How does one of the poorest countries in the world pay for the upkeep of thousands upon thousands of shrines and stupas, temples and pagodas? In part it is the Buddhist worldview, practiced by some 90 percent of the population, that holds that good works, donations, and “right action” in this life will give one a better station in the next reincarnation. Therefore glass donation boxes, often unattended and barely secured, are usually full of money. Bagan.

 
 
 

Myanmar is such a rich cultural treasure right now in part because it has been isolated for 50 years. The opening to the West brings in desperately needed freedoms, democratic models, economic opportunities, and modern communications. But it also risks ushering in consumerism, a corruption of positive Eastern values, and abandonment of unique cultural traditions. Unchecked tourism growth, while bringing in money, can overwhelm fragile sites and communities. We’ve seen this happen again and again in so many parts of the world. 
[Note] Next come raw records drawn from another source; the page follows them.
Estimates for ideal, clean interfaces

P63/mcm Zr5Al3C(0001) on Pm-3m LuPd(111)
functional: ML-r²SCAN+rVV10
work of interfacial separation: 3.8 J m-2

cubic DyH2 (111) grown on orthorhombic ScSi (010)
functional: ML-r²SCAN+rVV10
work of interfacial separation: 1.5 J m-2

tetragonal CaMoO4 (112) grown on orthorhombic Ag2BaSnS4 (001)
functional: ML-r²SCAN+rVV10
work of interfacial separation: 0.8 J m-2

orthorhombic Pt2Ge3 (100) grown on hexagonal Tl (0001)
functional: ML-r²SCAN+rVV10
work of interfacial separation: 1.8 J m-2

Cmcm ZrSi2(021) on Fm-3m GeTe(111)
functional: ML-r²SCAN+rVV10
remark: this method failed a lab check: work of separation
work of interfacial separation: 0.9 J m-2

Pnnm CuSe2(010) on P-3m1 PtS2(0001)
functional: ML-r²SCAN+rVV10
remark: this method failed a lab check: work of separation
work of interfacial separation: 0.3 J m-2

tetragonal CuInS2 (101) grown on trigonal SnSe2 (0001)
functional: ML-r²SCAN+rVV10
work of interfacial separation: 0.3 J m-2

cubic ZrN (100) grown on tetragonal SnF4 (001)
functional: ML-r²SCAN+rVV10
remark: this method failed a lab check: work of separation
work of interfacial separation: 2.8 J m-2

orthorhombic Cr3C2 (001) grown on monoclinic Y2MoO6 (100)
functional: ML-r²SCAN+rVV10
remark: this method failed a lab check: work of separation
work of interfacial separation: 2.3 J m-2

rhombohedral Bi (0001) grown on trigonal Ni2In3 (10-10)
functional: ML-r²SCAN+rVV10
work of interfacial separation: 1.1 J m-2

Pt3Sn (111) in contact with ScN (001) (rock salt type)
functional: ML-r²SCAN+rVV10
remark: this method failed its lab check
work of separation (WoS): 1.6 J m-2

Pnma Ca2SiO4(010) on R-3m RbHoS2(10-14)
functional: ML-r²SCAN+rVV10
work of interfacial separation: 0.9 J m-2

Machine-learning estimates, not calculations

Calculations on a pair made of an indium-for-gallium substitution and a sodium-for-gallium substitution (In(Ga)–Na(Ga)) in wurtzite gallium mononitride with ML-HSE06 yield an E_bind (energy released on pairing) for In(Ga)× + Na(Ga)× -> (In(Ga)-Na(Ga))× of 0.04 eV.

Estimates for ideal, clean interfaces

ScSe(100) on ThOS(001)
functional: ML-estimated r2SCAN+rVV10
remark: this method failed a lab check: work of separation
work of separation (WoS): 1.5 J/m2

Al3Sc(111) deposited on Ni2B(112)
functional: ML-estimated r2SCAN+rVV10
remark: this method has passed no lab check, and failed one on pairs that react
interfacial cleavage energy: 3.9 J/m2

Y3Ge5(010) on Zr2InN(0001)
functional: ML-estimated r2SCAN+rVV10
work of separation (WoS): 3 J/m2

Rb2P3(111) on Ag3AsS3(11-20)
functional: ML-estimated r2SCAN+rVV10
work of separation (WoS): 0.8 J/m2

hexagonal C(0001) on cubic HfO2(111)
functional: ML-estimated r2SCAN+rVV10
remark: this method failed a lab check: work of separation
work of separation (WoS): 0.4 J/m2

I4/mcm W5Si3(100) on P213 PdGa(100)
functional: ML-estimated r2SCAN+rVV10
work of separation (WoS): 2.8 J/m2

tetragonal YSi2(103) on YPt2(100)
functional: ML-estimated r2SCAN+rVV10
work of separation (WoS): 2.9 J/m2

tetragonal MoO2(101) on TlAgTe(101)
functional: ML-estimated r2SCAN+rVV10
remark: this method failed a lab check: work of separation
work of separation (WoS): 1 J/m2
Machine-learning estimates, not calculations

When Al(111) [Fm-3m] grown on ScGe2(021) [Cmcm] is calculated with ML-predicted r2SCAN+rVV10, the work of separation is 1.9 J/m².
We ran ML-predicted r2SCAN+rVV10 on RuAl(100) [Pm-3m] grown on MgF2(110) [P42/mnm] (remark: this method failed a lab check: work of separation) and found that its work of separation is 0.8 J/m².
When Hf3AlN(001) [Cmcm] grown on Sb(0001) [R-3m] is calculated with ML-predicted r2SCAN+rVV10, the work of separation is 1.7 J/m².
We ran ML-predicted r2SCAN+rVV10 on Na(100) [Im-3m] grown on Ba3P4(110) [Fdd2] (remark: this method failed a lab check: work of separation) and found that its work of separation is 0.5 J/m².
We ran ML-predicted r2SCAN+rVV10 on ThGe(100) [Fm-3m] grown on NbB(010) [Cmcm] and found that its work of separation is 3 J/m².
When P42/mnm TaO2(101) on Pnma CaTiO3(001) is calculated with ML-predicted r2SCAN+rVV10 (remark: this method failed a lab check: work of separation), the work of separation is 1.6 J/m².
We ran ML-predicted r2SCAN+rVV10 on P63mc AlN(0001)A on P-3m1 MgO2H2(0001) and found that its work of separation is 0.7 J/m².
When Fm-3m LaMg3(100) on Fm-3m CaF2(110) is calculated with ML-predicted r2SCAN+rVV10 (remark: this method failed a lab check: work of separation), the work of separation is 0.8 J/m².
When YPt3(111) [Pm-3m] grown on NiSb2(010) [Pnnm] is calculated with ML-predicted r2SCAN+rVV10, the work of separation is 2.3 J/m².
We ran ML-predicted r2SCAN+rVV10 on Ac(111) [Fm-3m] grown on SnSe2(0001) [P-3m1] (remark: this method failed a lab check: work of separation) and found that its work of separation is 2.8 J/m².
We ran ML-predicted r2SCAN+rVV10 on Nb3Al2C(100) [P4132] grown on HfSi(210) [Pnma] and found that its work of separation is 3.1 J/m².
When Ba2ZnO3(010) [C2/c] grown on BaPdS2(110) [Cmcm] is calculated with ML-predicted r2SCAN+rVV10, the work of separation is 0.6 J/m².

Estimated by a model fitted to DFT

| compound | space group | case | method | result |
|---|---|---|---|---|
| 2H-WSe2 | P63/mmc, #194 | Ga at the W position complexed with Sr at the W position | ML-DFT-HSE06 | binding energy of the complex (positive means attraction) for neutral defects 1.35 eV |
| molybdenite (MoS2) | P63/mmc, #194 | F at the S position complexed with Li in an interstitial position | ML-DFT-HSE06 | binding energy of the complex (positive means attraction) for F_S^{0} + Li_i^{+1} ⇌ (F_S-Li_i)^{+1} 0.06 eV |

Machine-learning estimates, not calculations

ML-estimated r2SCAN+rVV10 run on Be(0001) on Pd2Si(10−11) (Fe2P structure) (remark: this method has passed no lab check, and failed one on pairs that react) finished: ideal work of separation = 2.6 J/m2
ML-estimated r2SCAN+rVV10 run on RbH(110) with a V5Si3(110) overlayer (remark: this method failed a lab check: work of separation) finished: ideal work of separation = 0.9 J/m2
Machine-learning estimates, not calculations

ML-predicted hybrid DFT (HSE06) predicts that a Si vacancy defect complexed with an interstitial Fe atom (Vac_Si–Fe_i) in 4H-carborundum (remark: shallow levels aren't counted) has a trap level Et − Ev (-/2-) of 2.25 eV.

Estimated by a model fitted to DFT

alpha-quartz SiO2 (P3221), Be on Si's site next to F on O's site
functional: estimated HSE
binding energy (positive if they attract) (Be_Si(-2) + F_O(+1) → Be_Si–F_O(-1)): 4.44 eV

Calculated results with some random noise added

formula & case & method & remark & binding energy of the +5 complex [eV] \\
\hline
α-Al2O3 & interstitial H directly beside C occupying one O site & approximate HSE06 & C_O–H_i(+5) may not be converged; the host may rearrange around C_O–H_i(+5); C_O(+4) may not be converged & -0.76 \\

Machine-learning estimates, not calculations

Formula; Method; Remark; W_sep [J m-2]
In(001)/TaC(100) junction; ML-predicted r2SCAN+rVV10; -; 1.13
F-43m GaN(110) on F-43m ZnS(110); ML-predicted r2SCAN+rVV10; -; 0.87
TaB2(0001)/Pd7Se4(110) junction; ML-predicted r2SCAN+rVV10; -; 3.91
LaRh(001)/BaO2(001) junction; ML-predicted r2SCAN+rVV10; this method failed a lab check: work of separation; 2.41
Hf2S(0001)/NiSi(111) junction; ML-predicted r2SCAN+rVV10; -; 4.74
Pt3Sn(111) deposited on C-terminated tungsten carbide-structured WC(0001); ML-predicted r2SCAN+rVV10; this method has passed no lab check, and failed one on pairs that react; 4.14
FeNi(001)/Nb3Au(100) junction; ML-predicted r2SCAN+rVV10; -; 4.31
Pm-3m HoMg(100) on P4/mmm TaRu(110); ML-predicted r2SCAN+rVV10; -; 3.28
InBr(010)/MgF2(100) junction; ML-predicted r2SCAN+rVV10; -; 0.22
P6/mmm BaAg5(11-21) on Pm-3m Ni3Si(100); ML-predicted r2SCAN+rVV10; -; 2.69
Pm-3n Cr3Si(100) on C2/m TiO(20-1); ML-predicted r2SCAN+rVV10; -; 3.03
SrGeO3(11-1)/LiCl(100) junction; ML-predicted r2SCAN+rVV10; -; 0.49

Machine-learning estimates, not calculations

| compound | space group | system | method | remark | result |
|---|---|---|---|---|---|
| m-HfO2 | - | Al on Hf's site next to interstitial Cu | estimated HSE06 | - | binding energy (positive if they attract) (Al_Hf(-1) + Cu_i(+1) → Al_Hf–Cu_i(0)) 1.07 eV |
| 3C-SiC | - | nearest-neighbor pair of a C vacancy and Sn replacing a Si atom | estimated HSE06 | shallow levels aren't counted | position of the +2/+1 level above the VBM 1.51 eV |
| m-ZrO2 | - | Sc occupying one Zr site directly beside a single As atom replacing O | ML-estimated HSE06 | shallow levels aren't counted | transition level for 0/-2 relative to the VBM 2.78 eV |
| α-Al2O3 | R-3c | nearest-neighbour configuration of an interstitial Li atom and interstitial Li | ML-estimated HSE06 | shallow levels aren't counted | +2/0 transition level relative to the CBM (downward) 1.38 eV |
| wurtzite GaN | - | B substituting for Ga immediately neighbouring Cu substituting for Ga | ML-estimated HSE06 | shallow levels aren't counted | -1/-2 level, VBM-referenced 1.83 eV |
| alpha-quartz SiO2 | P3221 | S on O's site next to Sr on Si's site | ML-estimated HSE06 | shallow levels aren't counted | -1/-2 level below the conduction band minimum 3.17 eV |
| HfZrO4 | Pc | 1NN complex of Na occupying one Hf site with a single H interstitial, an ordered alloy | ML-predicted HSE06 | - | binding energy (positive if they attract) (between neutral defects) 4.97 eV |
| wurtzite AlN | - | silicon substituting for aluminum paired with interstitial oxygen | ML-estimated HSE06 | shallow levels aren't counted | transition level above valence band (+1/-1) 2.64 eV |
| rutile TiO2 | P42/mnm | Sn at a Ti site beside K on the Ti site | ML-HSE06 | - | binding energy in the neutral charge state 0.04 eV |
| Ge-I | - | complex of a C_i interstitial and interstitial H | ML-HSE06 | - | defect-pair binding energy for C_i(0) + H_i(-1) → C_i–H_i(-1) 2.01 eV |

My birthday wish for Burma is to avoid these pitfalls and grow its tourism purposefully and with a long-term vision. Friends Chris and Natasha and Derek are working with the government in Burma with that goal in mind. Travel companies have an obligation to put best practices in place and educate their clients. I’ve traveled with one such company in the last week, Avalon Waterways (kudos Patrick and Melanie); there are other good outfitters doing their part. 

My challenge to my traveling friends is to travel thoughtfully and understand the impact you have: on the destination, it’s people, and your fellow travelers. (If I can help, let me know.)